* **Exercise directions**
Produce an exact transcription of every entry.

---------- Source data ----------

A periodic cell (C255Zn, net moment 2 μB), relaxed in HSE06:
256
Lattice="-7.0907 7.0907 7.0907 7.0907 -7.0907 7.0907 7.0907 7.0907 -7.0907" pbc="T T T"
C 6.21 6.205 -6.197
C 7.093 5.319 -5.315
C 5.319 7.091 -5.314
C 6.203 4.434 -4.431
C 4.43 6.204 -4.43
C 6.202 7.974 -4.428
C 7.09 3.548 -3.546
C 5.317 5.318 -3.545
C 7.089 7.088 -3.544
C 5.303 8.848 -3.541
C 6.202 2.663 -2.662
C 9.75 2.665 -2.658
C 4.43 4.432 -2.66
C 7.977 4.433 -2.66
C 6.203 6.203 -2.659
C 4.422 7.969 -2.659
C 7.091 1.775 -1.774
C 10.64 1.785 -1.767
C 5.319 3.546 -1.776
C 8.863 3.548 -1.772
C 3.544 5.318 -1.775
C 7.093 5.317 -1.775
C 5.314 7.086 -1.773
C 3.541 8.862 -1.774
C 9.753 0.913 -0.859
C 4.435 2.655 -0.893
C 7.978 2.662 -0.885
C 2.659 4.431 -0.892
C 6.21 4.431 -0.893
C 4.431 6.203 -0.891
C 7.976 6.202 -0.885
C 2.656 7.982 -0.893
C 6.199 7.967 -0.881
C 4.424 9.747 -0.883
C 0.002 0 0.003
C 7.091 -0.002 0.002
C 10.64 0.005 0.012
C 1.773 1.76 -0.012
C 5.32 1.77 -0.003
C 8.863 1.785 0.013
C 0 3.547 -0.002
C 3.549 3.54 -0.012
C 7.093 3.546 -0.002
C 1.772 5.321 -0.008
C 5.329 5.317 -0.013
C 3.544 7.092 -0.005
C 7.089 7.085 0.005
C 1.768 8.888 -0.024
C 5.314 8.86 0.004
C 3.541 10.638 0.002
C 0.885 8.022 0.842
C 2.658 -0.887 0.886
C 6.202 -0.889 0.89
C 9.75 -0.886 0.892
C 0.887 0.884 0.886
C 4.435 0.879 0.883
C 7.978 0.887 0.89
C 11.525 0.891 0.894
C 2.662 2.632 0.86
C -0.884 2.662 0.89
C 6.21 2.655 0.883
C 9.75 2.666 0.894
C 0.886 4.439 0.877
C 4.457 4.428 0.857
C 7.977 4.432 0.887
C 2.653 6.212 0.873
C 6.205 6.201 0.886
C 4.428 7.977 0.887
C 2.656 9.757 0.882
C 0.885 11.526 0.885
C 1.779 3.521 1.748
C -0.025 5.343 1.737
C 3.568 5.313 1.744
C 1.751 7.147 1.717
C 3.54 -1.773 1.777
C 7.089 -1.774 1.776
C 10.635 -1.772 1.776
C 1.772 -0.002 1.773
C 5.319 -0.003 1.773
C 8.863 0.001 1.775
C 0 1.771 1.775
C 3.549 1.761 1.768
C 7.093 1.771 1.773
C 10.636 1.776 1.777
C -1.77 3.549 1.776
C 5.327 3.54 1.767
C 8.864 3.549 1.776
C 7.091 5.317 1.774
C 5.317 7.09 1.774
C -0.007 8.881 1.762
C 3.544 8.869 1.771
C 1.771 10.64 1.771
C 2.816 4.28 2.505
C 0.766 6.376 2.487
C 2.656 -2.657 2.661
C 6.203 -2.659 2.661
C 9.747 -2.658 2.661
C 0.886 -0.887 2.661
C 4.43 -0.888 2.66
C 7.977 -0.887 2.66
C 2.659 0.881 2.659
C 6.21 0.879 2.659
C 9.749 0.887 2.66
C 4.456 2.631 2.655
C -2.66 2.659 2.662
C 0.885 2.65 2.667
C 7.977 2.66 2.659
C -0.884 4.437 2.665
C 6.207 4.43 2.658
C 4.436 6.203 2.66
C 7.977 6.201 2.663
C -0.914 8.009 2.654
C 2.653 7.991 2.652
C 0.883 9.757 2.655
C 3.544 -3.542 3.546
C 7.093 -3.542 3.547
C 10.631 -3.542 3.545
C 1.771 -1.772 3.546
C 5.317 -1.772 3.546
C 8.862 -1.772 3.546
C 3.544 -0.002 3.545
C 7.093 -0.002 3.545
C 10.631 -0.004 3.546
C 1.772 1.765 3.549
C 5.329 1.76 3.544
C 8.863 1.774 3.545
C -3.546 3.546 3.546
C 3.567 3.518 3.54
C 7.091 3.546 3.544
C -1.772 5.318 3.546
Zn 1.716 5.316 3.547
C 5.32 5.318 3.546
C -3.546 7.09 3.545
Relaxed structures: Sn3SiGe4

The amount of Sb in Sn3SiGe4 was varied, by putting it in place of one Ge atom (site 4 of 4) in cells of 32 and 8 atoms. In each cell the atoms and the lattice relaxed.

Sb substituting for Ge (site 4 of 4) in Sn3SiGe4 (P3m1), 6.25% Sb, relaxed in PBE:
{"group": "P3m1", "cell": {"a": 8.656, "c": 14.042}, "sites": [["Ge", "1b", "1/3", "2/3", 0.0924], ["Ge", "1b", "1/3", "2/3", 0.4078], ["Ge", "1b", "1/3", "2/3", 0.915], ["Ge", "3d", 0.0021, 0.501, 0.3528], ["Ge", "3d", 0.3335, 0.1667, 0.9147], ["Ge", "3d", 0.3375, 0.1687, 0.0918], ["Ge", "3d", 0.3541, 0.1771, 0.4097], ["Sb", "1a", 0, 0, 0.3552], ["Si", "1b", "1/3", "2/3", 0.5808], ["Si", "3d", 0.3346, 0.1673, 0.5823], ["Sn", "1a", 0, 0, 0.1491], ["Sn", "1c", "2/3", "1/3", 0.6442], ["Sn", "1c", "2/3", "1/3", 0.8496], ["Sn", "3d", 0.0009, 0.5005, 0.1594], ["Sn", "3d", 0.1667, 0.3334, 0.849], ["Sn", "3d", 0.167, 0.3339, 0.6423]]}

Sb substituting for Ge (site 4 of 4) in Sn3SiGe4 (P3m1), 25% Sb, relaxed in PBE:
8
Lattice="4.4441 0 0 -2.222 3.8487 0 0 0 14.1128" pbc="T T T"
Ge 0 0 1.266
Sn 0 2.566 2.075
Sb 0 2.566 4.979
Ge 0 0 5.853
Si 0 0 8.294
Sn 2.222 1.283 9.089
Sn 2.222 1.283 12.015
Ge 0 0 12.88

----------

* **Written response**
A periodic cell (C255Zn, net moment 2 μB), relaxed in HSE06:
256
Lattice="-7.0907 7.0907 7.0907 7.0907 -7.0907 7.0907 7.0907 7.0907 -7.0907" pbc="T T T"
C 6.21 6.205 -6.197
C 7.093 5.319 -5.315
C 5.319 7.091 -5.314
C 6.203 4.434 -4.431
C 4.43 6.204 -4.43
C 6.202 7.974 -4.428
C 7.09 3.548 -3.546
C 5.317 5.318 -3.545
C 7.089 7.088 -3.544
C 5.303 8.848 -3.541
C 6.202 2.663 -2.662
C 9.75 2.665 -2.658
C 4.43 4.432 -2.66
C 7.977 4.433 -2.66
C 6.203 6.203 -2.659
C 4.422 7.969 -2.659
C 7.091 1.775 -1.774
C 10.64 1.785 -1.767
C 5.319 3.546 -1.776
C 8.863 3.548 -1.772
C 3.544 5.318 -1.775
C 7.093 5.317 -1.775
C 5.314 7.086 -1.773
C 3.541 8.862 -1.774
C 9.753 0.913 -0.859
C 4.435 2.655 -0.893
C 7.978 2.662 -0.885
C 2.659 4.431 -0.892
C 6.21 4.431 -0.893
C 4.431 6.203 -0.891
C 7.976 6.202 -0.885
C 2.656 7.982 -0.893
C 6.199 7.967 -0.881
C 4.424 9.747 -0.883
C 0.002 0 0.003
C 7.091 -0.002 0.002
C 10.64 0.005 0.012
C 1.773 1.76 -0.012
C 5.32 1.77 -0.003
C 8.863 1.785 0.013
C 0 3.547 -0.002
C 3.549 3.54 -0.012
C 7.093 3.546 -0.002
C 1.772 5.321 -0.008
C 5.329 5.317 -0.013
C 3.544 7.092 -0.005
C 7.089 7.085 0.005
C 1.768 8.888 -0.024
C 5.314 8.86 0.004
C 3.541 10.638 0.002
C 0.885 8.022 0.842
C 2.658 -0.887 0.886
C 6.202 -0.889 0.89
C 9.75 -0.886 0.892
C 0.887 0.884 0.886
C 4.435 0.879 0.883
C 7.978 0.887 0.89
C 11.525 0.891 0.894
C 2.662 2.632 0.86
C -0.884 2.662 0.89
C 6.21 2.655 0.883
C 9.75 2.666 0.894
C 0.886 4.439 0.877
C 4.457 4.428 0.857
C 7.977 4.432 0.887
C 2.653 6.212 0.873
C 6.205 6.201 0.886
C 4.428 7.977 0.887
C 2.656 9.757 0.882
C 0.885 11.526 0.885
C 1.779 3.521 1.748
C -0.025 5.343 1.737
C 3.568 5.313 1.744
C 1.751 7.147 1.717
C 3.54 -1.773 1.777
C 7.089 -1.774 1.776
C 10.635 -1.772 1.776
C 1.772 -0.002 1.773
C 5.319 -0.003 1.773
C 8.863 0.001 1.775
C 0 1.771 1.775
C 3.549 1.761 1.768
C 7.093 1.771 1.773
C 10.636 1.776 1.777
C -1.77 3.549 1.776
C 5.327 3.54 1.767
C 8.864 3.549 1.776
C 7.091 5.317 1.774
C 5.317 7.09 1.774
C -0.007 8.881 1.762
C 3.544 8.869 1.771
C 1.771 10.64 1.771
C 2.816 4.28 2.505
C 0.766 6.376 2.487
C 2.656 -2.657 2.661
C 6.203 -2.659 2.661
C 9.747 -2.658 2.661
C 0.886 -0.887 2.661
C 4.43 -0.888 2.66
C 7.977 -0.887 2.66
C 2.659 0.881 2.659
C 6.21 0.879 2.659
C 9.749 0.887 2.66
C 4.456 2.631 2.655
C -2.66 2.659 2.662
C 0.885 2.65 2.667
C 7.977 2.66 2.659
C -0.884 4.437 2.665
C 6.207 4.43 2.658
C 4.436 6.203 2.66
C 7.977 6.201 2.663
C -0.914 8.009 2.654
C 2.653 7.991 2.652
C 0.883 9.757 2.655
C 3.544 -3.542 3.546
C 7.093 -3.542 3.547
C 10.631 -3.542 3.545
C 1.771 -1.772 3.546
C 5.317 -1.772 3.546
C 8.862 -1.772 3.546
C 3.544 -0.002 3.545
C 7.093 -0.002 3.545
C 10.631 -0.004 3.546
C 1.772 1.765 3.549
C 5.329 1.76 3.544
C 8.863 1.774 3.545
C -3.546 3.546 3.546
C 3.567 3.518 3.54
C 7.091 3.546 3.544
C -1.772 5.318 3.546
Zn 1.716 5.316 3.547
C 5.32 5.318 3.546
C -3.546 7.09 3.545
Relaxed structures: Sn3SiGe4

The amount of Sb in Sn3SiGe4 was varied, by putting it in place of one Ge atom (site 4 of 4) in cells of 32 and 8 atoms. In each cell the atoms and the lattice relaxed.

Sb substituting for Ge (site 4 of 4) in Sn3SiGe4 (P3m1), 6.25% Sb, relaxed in PBE:
{"group": "P3m1", "cell": {"a": 8.656, "c": 14.042}, "sites": [["Ge", "1b", "1/3", "2/3", 0.0924], ["Ge", "1b", "1/3", "2/3", 0.4078], ["Ge", "1b", "1/3", "2/3", 0.915], ["Ge", "3d", 0.0021, 0.501, 0.3528], ["Ge", "3d", 0.3335, 0.1667, 0.9147], ["Ge", "3d", 0.3375, 0.1687, 0.0918], ["Ge", "3d", 0.3541, 0.1771, 0.4097], ["Sb", "1a", 0, 0, 0.3552], ["Si", "1b", "1/3", "2/3", 0.5808], ["Si", "3d", 0.3346, 0.1673, 0.5823], ["Sn", "1a", 0, 0, 0.1491], ["Sn", "1c", "2/3", "1/3", 0.6442], ["Sn", "1c", "2/3", "1/3", 0.8496], ["Sn", "3d", 0.0009, 0.5005, 0.1594], ["Sn", "3d", 0.1667, 0.3334, 0.849], ["Sn", "3d", 0.167, 0.3339, 0.6423]]}

Sb substituting for Ge (site 4 of 4) in Sn3SiGe4 (P3m1), 25% Sb, relaxed in PBE:
8
Lattice="4.4441 0 0 -2.222 3.8487 0 0 0 14.1128" pbc="T T T"
Ge 0 0 1.266
Sn 0 2.566 2.075
Sb 0 2.566 4.979
Ge 0 0 5.853
Si 0 0 8.294
Sn 2.222 1.283 9.089
Sn 2.222 1.283 12.015
Ge 0 0 12.88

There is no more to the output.